I had a chance to attend the second Breakfast on the Farm event of the summer last weekend at the Horning family dairy farm in Washtenaw County. The first event was held the previous weekend near Pewamo, and a third will be held on July 24 near Shepherd in Isabella County. Dean Ross, dairy Extension educator, and Nancy Thelen, Washtenaw County Extension director, provided key leadership for last Saturday’s event, and it was a remarkable success. More than 2,300 people attended the event, at which they had a free breakfast and could explore the workings of a modern dairy operation with helpful instructional signage and a number of Michigan State University Extension (MSUE) educators and specialists distributed around the farm to help people understand better where the milk and dairy products they buy from grocery shelves originate. It was great to see so many MSUE educators and volunteers helping to staff the event and to hear the discussion among adults and children as they realized how complex a dairy operation really is.

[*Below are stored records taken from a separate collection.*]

Computed values

When a Ga atom (neighbours O at 1.83, 1.83, 1.86 and 1.88 Å; nearest metal Ga at 2.87 Å; 3.99 Å from the defect) at interstitial H (charge 0; as a hydroxyl; nearest metals Ga at 2.1 Å, Ga at 2.5 Å, Ga at 2.6 Å, Ga at 3.0 Å and Ga at 3.0 Å) in amorphous Ga2O3 is calculated with DFT-r2SCAN (remark: not checked against measurements; a learned potential made the glass; it may ionize in a larger cell; this method's Ga and In couplings were 30 to 70% too small in two measured radicals; the isotropic part lacks core polarization; this form is never the stable one in HSE06), the isotropic ⁶⁹Ga hyperfine coupling is 97.0 MHz, the principal ⁶⁹Ga hyperfine value (smallest in size) is 95.0 MHz, the principal ⁶⁹Ga hyperfine value (middle in size) is 95.0 MHz and the principal ⁶⁹Ga hyperfine value (largest in size) is 101 MHz.

When a Ga atom (bonded to 4 O; to 5 O without the defect; 2.25 Å from the defect) at an O vacancy (charge +2; the missing O was bonded to 3 In and 1 Ga; nearest metals In at 2.2 Å, Ga at 2.2 Å, In at 2.4 Å, In at 2.7 Å and Zn at 3.0 Å) in amorphous In-Ga-Zn oxide (In:Ga:Zn = 4:1:1) is calculated with HSE06 on r²SCAN geometries (remark: such values missed their lab check; a learned potential made the glass; includes a lasting rearrangement of the glass), the quadrupole coupling C_Q of ⁷¹Ga is 30.0 MHz.

When the reaction O-InMe2* + O → O-InMe(CH2)* + OH (hydrogen abstraction by a radical; following O-H* + InMe3 → O-InMe2* + CH4; the grafted In is bonded to one O and one OH of the surface) on α-cristobalite SiO₂(101) surface with 4.9 single silanol groups/nm² (1.63 nm² supercell) is calculated with HSE06-D3(BJ)//r²SCAN+rVV10 (remark: not checked against measurements; no other adsorption site was searched), the adsorption energy before reaction (negative if bound) is -0.21 eV.

When a (0001) slab in vacuum with 4 cation layers cleaved from bulk wurtzite GaN (space group P6_3mc) ((2×2) surface cell, OH⁻ on the positive face and H⁺ on the negative face, 3 of each added per 35 Å²) is calculated with PBEsol on r²SCAN+rVV10 geometries (remark: not checked against measurements; rough, as the bare film leaves this phase), the energy change from the bare film (per pair of charges put on the faces, taking up H2O, negative if favorable) is -2.997 eV.

We ran PBE0-D3(BJ) on r²SCAN+rVV10 geometries on the reaction Si-C + NH3 → Si-NH2 + H-C of one molecule with one Si-C bond in Si₄₂C₁₀O₆₄ model of amorphous silicon oxycarbide containing 9 at.% carbon and no hydrogen (Si–C 1.89 Å, one bond taken as typical, target Si linked to 2 O and 2 C, outgoing C linked to 4 Si at 84°/103°/112° to the bond) (remark: barely checked against measurements; the glass is a bond-switching model; other bonds change too; probably about 0.2 eV too low, to judge by coupled cluster on molecules; includes the molecule's move from another atom, where it may react more easily) and found that its activation barrier (from the molecule's lowest state beside the bond) is 3.00 eV.

When Me-amd transfer from adsorbed Al(N(CH₃)₂)2(Me-amd) to the Al/Sc-terminated Al₃Sc(111) surface (leaving adsorbed Al(N(CH₃)₂)2) (Me-amd: N,N'-dimethylacetamidinate) is calculated with harmonic transition-state theory on RPBE//rev-vdW-DF2, the log10 of the forward rate constant in s⁻¹ (200 °C) is 6.3, the log10 of the forward rate constant in s⁻¹ (300 °C) is 7.3, the log10 of the forward rate constant in s⁻¹ (400 °C) is 8.0, the log10 of the backward rate constant in s⁻¹ (300 °C, per site at unit coverages) is 6.7 and the log10 of the reaction probability per collision from the gas (300 °C) is -15.1.

When an O atom (bonded to 2 In and 1 Zn; 2.77 Å from the defect) at an O vacancy holding one H (charge -1; as H on metal; the missing O was bonded to 2 In and 2 Zn; nearest metals Zn at 1.8 Å, Zn at 1.9 Å, In at 2.1 Å, In at 2.5 Å and Zn at 3.6 Å) in amorphous In-Ga-Zn oxide (In:Ga:Zn = 4:2:3) is calculated with HSE06 on r²SCAN geometries (remark: such values missed their lab check; a learned potential made the glass; it may ionize in a larger cell; metals trap two of the electrons, and in HSE06 such forms are almost never as stable as charge +1; the sign means little, as η is near 1), the quadrupole coupling C_Q of ¹⁷O is -5.97 MHz.

We ran ωB97M-V//ωB97X-D3(BJ) on the gas-phase dissociative electron attachment e⁻ + SiH3(OMe) → SiH2(OMe)⁻ + H (remark: not checked against measurements) and found that its thermochemical threshold energy at 0 K is 2.56 eV.

When the initial uptake of (cyclopentadienyl)tris(dimethylamido)hafnium after the inhibitor 3-hexyne (100 Pa; a layer with a one-molecule gap in each cell wherever it stays) on bare Cu(111) as against amorphous HfO₂ with 6.7 × 10¹⁴ OH/cm² (p_precursor = 10 Pa) is calculated with transition-state theory on rev-vdW-DF2//r²SCAN+rVV10 (no better than guessing on published processes) (remark: this method missed its lab check on sticking probabilities; first steps on ideal surfaces, not a film's selectivity; one patch of a glass that a learned potential made; this approach missed its lab check on selectivity; uptake on Cu(111) is rough), the log10 of the uptake rate on Cu(111) over that on HfO2 (150 °C) is -1.6, the log10 of the uptake rate on Cu(111) over that on HfO2 (250 °C) is -8.5 and the log10 of the uptake rate on Cu(111) over that on HfO2 (350 °C) is -2.8.

We ran r²SCAN with semicore states on an O atom (bonded to 2 Ga and 2 Zn at 1.84 to 2.10 Å) in amorphous In-Ga-Zn oxide (In:Ga:Zn = 1:1:4) (defect-free, quenched sample 3) (remark: such values missed their lab check; a learned potential made the glass) and found that its quadrupole coupling C_Q of ¹⁷O is 2.24 MHz.

When three-coordinated Si defect (2 × Si, 1 × O neighbors) near the interface of Si(001) with a SiO₂/HfO₂ stack, SiO₂ next to the Si (0.6 Å into the Si from interface 1, the upper (001) face of Si against SiO2, total charge 0, reaction: Si• + HF → Si-F + H) is calculated with r²SCAN + harmonic transition-state theory (remark: one path at one site in one model; the released atom ends up bonded, not free; only H's modes are counted; no tunnelling; not checked against measurements), the kinetic isotope effect on the forward rate, hydrogen over deuterium (at 125 °C) is 4.8, the kinetic isotope effect on the forward rate, hydrogen over deuterium (at 400 °C) is 2.5, the kinetic isotope effect on the reverse rate, hydrogen over deuterium (at 125 °C) is 2.4 and the kinetic isotope effect on the reverse rate, hydrogen over deuterium (at 400 °C) is 1.8.

When the ZrN(001)/Ir(111) (rock-salt/fcc) heterostructure (written bottom/top, 3:5 surface unit cells matched, mismatch strain up to 1.3%, each crystal twisted by 14° from the previous one (close-packed rows)) is calculated with DFT-r2SCAN (remark: this method missed its lab check; an idealized interface), the work of adhesion (between the lower ZrN and the upper Ir) is 3.14 J/m².

We ran harmonic transition-state theory on RPBE//rev-vdW-DF2 on the reaction CHC* → C2* + H* on Al/Rh-terminated RhAl(110) and found that its log10 of the forward rate constant in s⁻¹ (200 °C) is 0.8, its log10 of the forward rate constant in s⁻¹ (300 °C) is 3.0, its log10 of the forward rate constant in s⁻¹ (400 °C) is 4.6 and its log10 of the backward rate constant in s⁻¹ (300 °C, per site at unit coverages) is 4.4.

When polar orthorhombic (Pca21) Hf0.5Zr0.5O2 with La on 12.5% of the cation sites and Ta on 12.5% of the cation sites (stress-free, one quasi-random Hf12Zr12La4Ta4O64 cell) is calculated with r²SCAN+rVV10 (remark: the polar phase is strongly distorted), the mean static permittivity (at fixed strain) is 38.3, the static permittivity along the long axis a (at fixed strain) is 23.1, the static permittivity along b (at fixed strain) is 36.5 and the static permittivity along the polar axis c (at fixed strain) is 55.4.

We ran r²SCAN + Boltzmann transport with a constant mean free path on W₂NiB₂ (Immm) (r2SCAN-relaxed structure, a < b < c) (remark: this method missed its lab check; the bands' parts of the mean Hall coefficient nearly cancel, so unequal scattering could change even its sign) and found that its apparent carrier density from the size of the mean Hall coefficient at 295 K is 3.11 ×10²² cm⁻³ and its Hall mobility at 295 K per nm of mean free path is 1.14 cm²/(V s).

When an O atom (bonded to 2 In and 1 Ga; 3.66 Å from the defect) at interstitial H (charge +1; as a hydroxyl; nearest metals In at 2.6 Å, In at 2.7 Å, Ga at 2.8 Å, In at 2.8 Å and Ga at 2.9 Å) in amorphous In-Ga oxide (In:Ga = 1:1) is calculated with HSE06 on r²SCAN geometries (remark: such values missed their lab check; a learned potential made the glass), the quadrupole coupling C_Q of ¹⁷O is 5.91 MHz.

When NH3 adsorbed on a full inhibitor layer of acetylacetone (enol) (bound by Hacac → C5H7O2* + ½ H2; 2.7 per nm²) on pristine Cu(111) (1.48 nm² supercell) is calculated with r²SCAN+rVV10 (remark: this method missed its lab check on layers' densities and losses; includes a rearrangement of the surface), the molecular adsorption energy (negative if bound) is -0.69 eV.

When a Zn atom (neighbours O at 1.97, 2.01, 2.03 and 2.49 Å; H at 1.66 Å; nearest metal Zn at 3.04 Å; 1.66 Å from the defect) at an O vacancy holding two H (charge 0; as two H on metals; the missing O was bonded to 1 In, 1 Ga and 2 Zn; nearest metals In at 1.9 Å, Ga at 2.0 Å, Zn at 2.1 Å, Zn at 2.2 Å and Zn at 3.6 Å) in amorphous In-Ga-Zn oxide (In:Ga:Zn = 2:1:1) is calculated with DFT-r2SCAN (remark: such values missed their lab check; a learned potential made the glass; the sign means little, as η is near 1), the quadrupole coupling C_Q of ⁶⁷Zn is -18.1 MHz and the field-gradient asymmetry η is 0.92.

We ran ωB97M-V//ωB97X-D3(BJ) on gaseous BiF2 (name: bismuth difluoride) (remark: a ground state's spin is unsure) and found that its change in the anion's energy on relaxing from the neutral's geometry is -0.10 eV.

When a-InGaZnO (In:Ga:Zn = 5:1:3) with one O atom replaced by Cl (O site with Zn–O = 1.99 Å and In–O = 2.05, 2.09 Å before defect formation, E_F = E_CBM, chemical potentials from ½Cl₂ and ½O₂) is calculated with HSE06 (relaxed in HSE06) (remark: a learned potential made the glass; not checked against measurements; one site in one model), the formation energy (charge +1) is 1.04 eV.

When gaseous CH3CHNH (10 Pa diluted in 100 Pa N₂) is calculated with unimolecular rate theory on ωB97M(2)//PBE0-D3(BJ) (remark: the same calculation in ωB97M-V missed its lab check on main-group rates; faster routes may be missing), the log10 of an upper bound on the total one-step unimolecular decomposition rate in s⁻¹ (100 °C) is -35.9, the log10 of an upper bound on the total one-step unimolecular decomposition rate in s⁻¹ (200 °C) is -24.8, the log10 of an upper bound on the total one-step unimolecular decomposition rate in s⁻¹ (300 °C) is -17.5 and the log10 of an upper bound on the total one-step unimolecular decomposition rate in s⁻¹ (400 °C) is -12.4.

We ran PBEsol on rescaled r²SCAN geometries on a free-standing [001] nanowire (d = 0.44 nm) of tungsten silicide (WSi₂) (I4/mmm) (longitudinal transport at 300 K, one 9-atom W₃Si₆ unit per period) (remark: not checked against measurements; partly reconstructed from the ideal cut) and found that its ballistic conductance (Fermi level shifted by -0.2 eV) is 2.37 G₀, its ballistic conductance (Fermi level shifted by -0.1 eV) is 2.05 G₀, its ballistic conductance (Fermi level shifted by +0.1 eV) is 1.58 G₀ and its ballistic conductance (Fermi level shifted by +0.2 eV) is 1.88 G₀.

We ran PBEsol on r²SCAN geometries on vacancy-mediated migration of Ti in iridium (Ir) (Fm3̄m) (substituting for Ir, as a complex with a vacant Ir site) (remark: not checked against measurements; a lower, disordered structure isn't counted) and found that its migration barrier (in all three dimensions) is 2.78 eV, its top of the highest hop in which the guest moves (above the lowest guest-vacancy pair) is 1.72 eV and its solute-vacancy binding energy (positive if they attract) is -0.17 eV.

We ran LDA on rescaled PBEsol geometries on the (7 7 1̄) face of metallic silver (Ag) (Fm3̄m) (unreconstructed (110) vicinal) (remark: not checked against measurements) and found that its work function is 4.6 eV.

The breakfast menu was a bit different at the Horning farm. At the previous Breakfast on the Farm events, the fare has included eggs, pancakes (with Michigan blueberries), sausage, Michigan apples and Michigan juices. Only the coffee comes from outside of Michigan. At last week’s event, we were served breakfast pizza. Apparently, a prominent Washtenaw County company (Domino’s Pizza) is exploring this as a new product and we had a chance to sample it. Just so you know, this was pretty nutritious pizza: wheat-based dough with egg and ham topping and of course a blend of cheeses on top. I understand there was some public consternation about whether breakfast pizza was sending a bad signal about nutrition to the adults and youngsters attending. I thought it was pretty balanced and packed quite a nutrient punch. The Michigan Empire apples and grape juices rounded it out well. By the way, the pizza provided an effective way of carrying the message that the largest buyer of dairy products in the country is the pizza business, given its size and the importance of cheese to any kind of pizza.
Thanks go to Dean, Nancy and the many MSUE staff and volunteers who made this a success. We especially thank the Horning family for opening their farm to the public and being such gracious hosts to those who participated.